Bucs Find Way To Blow Their Slim Chance
Martin Fennelly, The Tampa Tribune, published 29 November 2004

Enough. End this playoff charade. As bad as the NFC is, the Bucs are badder. Yes, that's grammatically incorrect. Heck, Gramatica's Gramatica- lly incorrect.

The Bucs could beat Atlanta on Sunday, then lose at San Diego. They could beat New Orleans and Carolina - and fall to Arizona. For the Bucs will get as low as they have to. Try to figure this now- flummoxed franchise into a postseason, and they'll outsmart you. They'll do whatever it takes. And we mean whatever.

Which brings us to just another grisly Sunday in Charlotte. For the third time in two seasons against the Panthers - this time 21-14 - the Bucs lost when they should have won.

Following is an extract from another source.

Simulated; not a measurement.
{"formula": "LaCuS2", "space_group": "P2_1/c", "property": "point defect", "of": {"defect": "interstitial H"}, "method": {"name": "HSE06 supercell at one k-point, with the atoms held where r²SCAN left them after a search in PBEsol, and corrected for its size", "program": "VASP 6.6.1, with our DFT code for the band gap and the permittivities, and pydefect 0.10.1 for the correction", "known_error": "Hydrogen's levels were 0.09 eV from measured ones on average in eight semiconductors."}, "notes": ["Charges from +1 to −1 were calculated, in a supercell of 48 atoms whose images lie 9.9 Å apart. There, at one mean-value k-point, away from Γ, VASP relaxed 13 defect structures with PBEsol, and then, with r²SCAN, the best at each charge that the defect held. A relaxation stops, often at its first step in the second functional, once it is predicted to gain under 4 meV more in the first or 8 meV in the second, and that gain is counted. One that runs out of steps may have up to 50 meV left. The size correction (after Kumagai and Oba) uses a static permittivity of 16.2 to 20.0 by axis.", "Only its likeliest places were calculated, so a lower one may have been missed. Only the nearest neighbours are listed, so longer bonds may be left out.", "The remaining notes are on the crystal's structure and ground state.", "A real form can lie above another if it is made at high pressure or temperature. DFT can also misrank two forms, as r²SCAN puts rutile above anatase, and hcp Co above bcc.", "r²SCAN puts Cu's and Ag's filled d levels too high, so such a compound's gap is typically 0.6 to 1.1 eV too narrow, and can close."], "caution": "Some of these results are doubtful; see the notes after them.", "structure": {"cell": {"a": 6.618, "b": 7.311, "c": 6.929, "beta": 98.05}, "sites": [["La", "4e", 0.1898, 0.0534, 0.301], ["Cu", "4e", 0.4258, 0.6608, 0.4496], ["S", "4e", 0.092, 0.7261, 0.4984], ["S", "4e", 0.4156, 0.1173, 0.725]], "relaxed_in": "r²SCAN", "starting_structure": "a measured one from the Crystallography Open Database"}, "values": {"host_band_gap_eV": 2.19, "stable_charges": [1, -1], "transition_levels": [{"charges": "+1/-1", "above_valence_band_eV": 1.2, "below_conduction_band_eV": 0.99}]}, "ground_state": {"method": "r²SCAN", "program": "our DFT code", "energy_above_hull_meV_per_atom": 12, "magnetic_order": "none"}, "notes_on_the_results": {"notes": ["VASP then ran HSE06 on four of the defect's structures and on the perfect cell, with the atoms held. Those are the states that were stable in r²SCAN or might become so, and the hybrid hasn't tested any other charge. The valence-band top is the perfect cell's highest level, moved by r²SCAN's step from its k-point to the true top, and the gap of 2.2 eV is HSE06's by our DFT code.", "As the Fermi level rises through the gap, the defect's charge goes from +1 to −1. (+1/−1) lies 1.20 eV above the valence-band top and 0.99 eV below the conduction-band bottom. It takes more than one electron at once (negative U), and there the charge 0 lies 0.37 eV higher.", "Counting from the valence-band top, the study from r²SCAN's energies, in the same gap, has (+1/−1) at 1.06 eV.", "At a charge of +1, it has 1 S at 1.37 Å. At a charge of −1, it has 2 Cu at 1.62 to 1.67 Å and 1 La at 2.31 Å.", "Much of the conduction-band bottom lies on La, whose 4f levels r²SCAN misplaces, so the defect's levels are less sure than usual.", "The remaining notes are on the crystal's structure and ground state.", "The crystal lies 12 meV per atom above another structure of this formula, one from our own calculations in space group Pnma."]}, "run_times": {"this_property": ["Our DFT code, r²SCAN single point (16 atoms, 36 k-points): 17 s on 4 vCPUs (AMD EPYC).", "Our DFT code, HSE06 single point (16 atoms, 36 k-points): 2.6 min on 16 vCPUs (AMD EPYC).", "Our DFT code, r²SCAN single point with band energies (16 atoms, 60 k-points, bands at 4 k-points): 18 s on 4 vCPUs (AMD EPYC).", "Our DFT code, r²SCAN DFPT Γ-point phonons, permittivity and Born charges with their ground state (16 atoms, 48 k-points, 5×5×5 k-mesh for the density and further k-points of its own for the field's response): 2.1 min on 16 vCPUs (AMD EPYC).", "pydefect, finite-size charge corrections, 21 runs: 2 to 3 s each on 4 vCPUs, summing to 45 s.", "Its runs, timed or not, include those on the perfect crystal, and the semilocal search for the defect's structures."]}}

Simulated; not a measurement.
{"formula": "Sc6NiRu", "space_group": "I4/mmm", "property": "relaxed structure and formation energy", "method": {"name": "r²SCAN", "program": "dft", "known_error": "On magnetic metals in our tests, it missed measured formation enthalpies by 0.08 eV per atom and volumes by 2% on average. Its competing phases and elements may have used any of our builds. Put on one zero, their energies agreed within 0.13 meV per atom in nine of ten, but about one magnetic run in fifty ended in another state."}, "notes": ["A learned potential took the relaxation's first steps, and DFT finished it. No distortion of lower symmetry was looked for, except any that an order of spins or orbitals brings, so the crystal may be unstable against one.", "The hull is built from a list of measured and predicted phases of these elements, in the same method. Most of those were relaxed by a learned potential and then loosely by DFT, which in a few left the potential's cell as it was.", "In our tests the cohesive energies of 22 transition metals missed by 0.4 eV per atom on average, and a compound carries its elements' errors in proportion.", "The states at the Fermi level are averaged over about 0.1 eV.", "A label such as Sc1 counts that element's sites, in the structure's order.", "The formation energy is relative to hcp Sc (ferromagnetic in r²SCAN, unlike the real metal; the moments lower that metal by about 40 meV per Sc atom), ferromagnetic fcc Ni and hcp Ru.", "Our list of phases has no other structure of this formula, so none was compared.", "r²SCAN can give a metal moments that are too large, or that the real one lacks, and can choose the wrong order."], "values": {"formation_energy_eV_per_atom": -0.259, "energy_above_hull_meV_per_atom": 63, "cohesive_energy_eV_per_atom": 4.65, "band_gap_eV": 0.0, "states_at_fermi_level_per_eV_per_atom": 0.68, "unenhanced_sommerfeld_coefficient_mJ_per_K2_per_mol_of_atoms": 1.59, "density_g_per_cm3": 4.32, "volume_Å3_per_atom": 20.65, "magnetic_order": "ferromagnetic", "kind_of_order_is_decided_in_this_method": true, "net_moment_μB_per_formula_unit": 3.99, "dimensions_of_bonding": 3, "is_polar": false, "nearest_neighbours_Å": {"Sc–Ni": 2.76, "Sc–Ru": 2.76, "Sc–Sc": 3.07}, "neighbours": {"Sc1": "12 Sc (4 at 3.24, 4 at 3.30 and 4 at 3.34 Å) [cuboctahedron]", "Sc2": "2 Ni at 2.76 Å, 2 Ru at 2.76 Å and 9 Sc at 3.07 to 3.34 Å", "Ni": "8 Sc at 2.76 Å [cube]", "Ru": "8 Sc at 2.76 Å [cube]"}, "shortest_distances_of_other_pairs_Å": {"Ni–Ru": 3.24}, "lowest_mixture_of_other_formulas": [{"formula": "Sc8Ni2Ru", "space_group": "C2/m", "share_of_atoms": 0.688, "formation_energy_eV_per_atom": -0.328, "structure_is_from": "Alexandria"}, {"formula": "Sc11Ru4", "space_group": "Fm-3m", "share_of_atoms": 0.234, "formation_energy_eV_per_atom": -0.411, "structure_is_from": "the Materials Project"}, {"formula": "Sc", "share_of_atoms": 0.078}], "energy_above_that_mixture_meV_per_atom": 63}, "structure": {"cell": {"a": 4.579, "c": 15.759}, "sites": [["Sc", "4e", 0, 0, 0.2515], ["Sc", "8g", 0, 0.5, 0.0975], ["Ni", "2a", 0, 0, 0], ["Ru", "2b", 0, 0, 0.5]], "relaxed_in": "r²SCAN", "before_relaxation": {"source": "a calculated one from the Alexandria database", "space_group": "I4/mmm", "cell": {"a": 4.566, "c": 15.966}, "sites": [["Sc", "4e", 0, 0, 0.253], ["Sc", "8g", 0, 0.5, 0.0967], ["Ni", "2a", 0, 0, 0], ["Ru", "2b", 0, 0, 0.5]]}}, "run_times": {"relaxation_and_ground_state": ["The learned potential PET-OMat, first guess at the structure, which DFT may not use (8 atoms): 9 s on 4 vCPUs (Intel Xeon).", "r²SCAN single point, 12 runs: from 8 s (8 atoms, 243 k-points, light settings) to 60 s (16 atoms, 128 k-points, spin-polarised, light settings) on 4 vCPUs (AMD EPYC), summing to 5.0 min.", "r²SCAN single point, 6 runs (16 atoms, spin-polarised): from 19 s (144 k-points, light settings) to 70 s (288 k-points) on 16 vCPUs (AMD EPYC), summing to 3.6 min.", "r²SCAN relaxation, 4 runs (spin-polarised): from 14 s (8 atoms, 243 k-points, 5 steps) to 86 s (16 atoms, 256 k-points, 7 steps) on 16 vCPUs (AMD EPYC), summing to 3.5 min.", "r²SCAN single point (16 atoms, 128 k-points, spin-polarised, light settings): 47 s on 4 vCPUs (AMD EPYC).", "r²SCAN single point with band energies (8 atoms, 576 k-points, bands at 128 k-points, spin-polarised): 15 s on 16 vCPUs (AMD EPYC).", "Together these used 2.4 vCPU-hours."]}}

And again faded from a playoff conversation they don't deserve to be in.

This after Chief Little Foot thrice made heapum big mess. Martin Gramatica is that sad a sight these days. What should be second nature has become a natural disaster at the hands of Gramatica's five toes of death. All that's missing is the body. Stay tuned.

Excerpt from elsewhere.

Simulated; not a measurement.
{"formula": "Ba2Cu2PuS5", "space_group": "C2/m", "property": "relaxed structure and formation energy", "method": {"name": "r²SCAN", "program": "dft", "known_error": "On compounds of Pa to Cm in our tests, with or without rVV10, it missed over 50 measured formation enthalpies by 0.07 to 0.08 eV per atom and 147 volumes by 2.2% on average."}, "notes": ["A learned potential took the relaxation's first steps, and DFT finished it. No distortion of lower symmetry was looked for, except any that an order of spins or orbitals brings, so the crystal may be unstable against one.", "The values with spin–orbit coupling rest on a further run, with no atom moved and the spins started along c. All the others leave it out. With Pa to Cm we haven't tested the coupling's effect on the formation energy against measurement, and it can differ much between functionals and between programs.", "The hull is built from a list of measured and predicted phases of these elements, in the same method. Most of those were relaxed by a learned potential and then loosely by DFT, which in a few left the potential's cell as it was.", "In our tests the cohesive energies of 22 transition metals missed by 0.4 eV per atom on average, and a compound carries its elements' errors in proportion.", "In our tests the cohesive energies of Th to Cm missed by up to 1 eV per atom.", "The density takes Pu's mass number as 244.", "A label such as S1 counts that element's sites, in the structure's order.", "The formation energy is relative to bcc Ba, fcc Cu, distorted δ-Pu (not its usual form, antiferromagnetic in r²SCAN, unlike the real metal) and orthorhombic S₈.", "Our list of phases has no other structure of this formula, so none was compared.", "A partly filled 5f shell has several states in r²SCAN, and a calculation can end in one that is up to 0.1 eV per atom above the lowest, with another gap and another ranking of the magnetic orders.", "The moments on plutonium are the spins alone, without the orbital moment, which opposes the spin and is usually as large or larger. The real moments on plutonium, and their order, may be quite different, or they may vanish. With five 5f electrons plutonium's real moment is about 1 μB at most, and with six it is zero, so a larger spin here doesn't mean a larger real moment.", "Plutonium has no stable isotope, so this crystal is radioactive.", "r²SCAN can choose the wrong magnetic order, or give one to a crystal that really has none."], "values": {"formation_energy_eV_per_atom": -1.707, "energy_above_hull_meV_per_atom": 0, "cohesive_energy_eV_per_atom": 4.69, "band_gap_eV": 0.23, "gap_is_direct": false, "least_direct_gap_eV": 0.39, "density_g_per_cm3": 5.75, "volume_Å3_per_atom": 23.3, "magnetic_order": "antiferromagnetic", "kind_of_order_is_decided_in_this_method": true, "net_moment_μB_per_formula_unit": 0.0, "formation_energy_with_spin_orbit_eV_per_atom": -1.71, "band_gap_with_spin_orbit_eV": 0.28, "dimensions_of_bonding": 3, "is_polar": false, "nearest_neighbours_Å": {"Cu–S": 2.31, "Pu–S": 2.68, "Ba–S": 3.09}, "neighbours": {"Ba": "8 S at 3.09 to 3.47 Å", "Cu": "4 S (1 at 2.31, 1 at 2.32 and 2 at 2.37 Å) and 2 Pu at 3.24 Å [CuS₄ tetrahedron, angles 104 to 118°]", "Pu": "6 S (2 at 2.68 and 4 at 2.76 Å) and 4 Cu at 3.24 Å [PuS₆ octahedron, angles 86 to 94°]", "S1": "2 Cu at 2.31 Å (180° apart) and 4 Ba at 3.09 Å", "S2": "2 Cu at 2.37 Å (118° apart), 1 Pu at 2.68 Å and 3 Ba (2 at 3.20 and 1 at 3.47 Å)", "S3": "1 Cu at 2.32 Å, 2 Pu at 2.76 Å and 3 Ba (1 at 3.38 and 2 at 3.39 Å)"}, "shortest_distances_of_other_pairs_Å": {"Ba–Cu": 3.69}, "lowest_mixture_of_other_formulas": [{"formula": "BaCuPuS3", "space_group": "Cmcm", "share_of_atoms": 0.6, "formation_energy_eV_per_atom": -1.865, "structure_is_from": "OQMD"}, {"formula": "BaCuS2", "space_group": "P4/nmm", "share_of_atoms": 0.4, "formation_energy_eV_per_atom": -1.364, "structure_is_from": "the Materials Project"}], "energy_above_that_mixture_meV_per_atom": -42}, "structure": {"cell": {"a": 13.699, "b": 4.055, "c": 9.322, "beta": 115.87}, "sites": [["Ba", "4i", 0.1776, 0, 0.6987], ["Cu", "4i", 0.4488, 0, 0.7052], ["Pu", "2a", 0, 0, 0], ["S", "2d", 0, 0.5, 0.5], ["S", "4i", 0.1438, 0, 0.308], ["S", "4i", 0.3883, 0, 0.0656]], "relaxed_in": "r²SCAN", "before_relaxation": {"source": "a guess, made by putting other elements into another crystal's structure, and relaxing or resizing it with learned potentials", "space_group": "C2/m", "cell": {"a": 13.634, "b": 4.082, "c": 9.353, "beta": 115.9}, "sites": [["Ba", "4i", 0.177, 0, 0.6998], ["Cu", "4i", 0.4466, 0, 0.7018], ["Pu", "2a", 0, 0, 0], ["S", "2d", 0, 0.5, 0.5], ["S", "4i", 0.1431, 0, 0.309], ["S", "4i", 0.3899, 0, 0.066]]}}, "notes_on_the_results": {"notes": ["Through its 8 S, Ba shares faces with 2 Ba, edges with 5 Ba, 5 Cu and 3 Pu, and corners with 2 Ba, 3 Cu and 3 Pu. Through its 4 S, Cu shares edges with 5 Ba and 2 Pu, and corners with 3 Ba and 3 Cu (Cu–S–Cu 118 to 180°). Through its 6 S, Pu shares edges with 6 Ba, 4 Cu and 2 Pu, and corners with 6 Ba.", "The relaxed crystal is itself among the listed phases, one built by analogy with a form of Ba₂Cu₂US₅.", "Its gap is called direct or indirect in the zone of the magnetic cell, which is twice as large as the crystal's primitive cell and folds its bands. r²SCAN puts the filled 5f levels of plutonium too high and the empty ones too low, so the real gap may be much wider than r²SCAN's.", "Spin–orbit coupling changes the gap by at most a third, and on average narrows the direct gaps by under a third of the least one, so the bands are taken not to be inverted by it."]}, "run_times": {"relaxation_and_ground_state": ["The learned potential PET-OMat, first guess at the structure, which DFT may not use (10 atoms): 6 s on 4 vCPUs (AMD EPYC).", "r²SCAN single point, 6 runs (10 atoms, spin-polarised): from 62 s (54 k-points, light settings) to 1.8 min (72 k-points, light settings) on 4 vCPUs (Intel Xeon), summing to 8.1 min.", "r²SCAN single point, 12 runs (spin-polarised): from 16 s (20 atoms, 30 k-points, light settings) to 8.4 min (40 atoms, 56 k-points) on 16 vCPUs, summing to 28 min.", "r²SCAN single point, 2 runs (40 atoms, 96 k-points, spin-polarised): 18 to 31 min each on 32 vCPUs (Intel Xeon).", "r²SCAN relaxation, 6 runs (spin-polarised): from 1.8 min (10 atoms, 108 k-points, 5 steps) to 13 min (40 atoms, 56 k-points, 7 steps) on 16 vCPUs, summing to 36 min.", "r²SCAN relaxation, 3 runs (40 atoms, spin-polarised): from 13 min (56 k-points, 2 steps) to 67 min (96 k-points, 6 steps) on 32 vCPUs, summing to 98 min.", "r²SCAN single point with band energies, 3 runs (20 atoms, spin-polarised): from 52 s (36 k-points, bands at 14 k-points) to 2.0 min (90 k-points, bands at 115 k-points) on 16 vCPUs (AMD EPYC), summing to 4.4 min.", "r²SCAN+SOC single point with band energies, with its SCF unconverged, 2 runs (20 atoms, 36 k-points): 22 min (bands at 14 k-points) and 28 min (with a search for the band edges over many further k-points) on 16 vCPUs (Intel Xeon).", "r²SCAN+SOC single point with band energies, 2 runs (20 atoms, 36 k-points): 88 min (bands at 14 k-points) and 2.6 h (with a search for the band edges over many further k-points) on 16 vCPUs (Intel Xeon).", "Together these used 176 vCPU-hours."]}}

Until then, will the prone form of Torrie Cox do? The poor cornerback, alone on an island after a Bucs blitz failed, flopped onto the grass as Carolina's Keary Colbert hauled in the game-winning touchdown with 20 seconds left. And the clock ticked down a little more on the charade.

This stopped being an aberration a long time ago. This is reality. Who these Bucs are is who they were Sunday. The reality is that last season 16 NFL teams had a better record than the then-defending Super Bowl champions. Eighteen teams have a better record this season. Yes, the Bucs battle. They always battle. They did Sunday, coming from 14-7 down to tie it, setting up a chance to win it, only to be kicked in the stomach one last time by Gramatica to set up another Jake Delhomme moment. ``I'm tired of battling,'' Jon Gruden said.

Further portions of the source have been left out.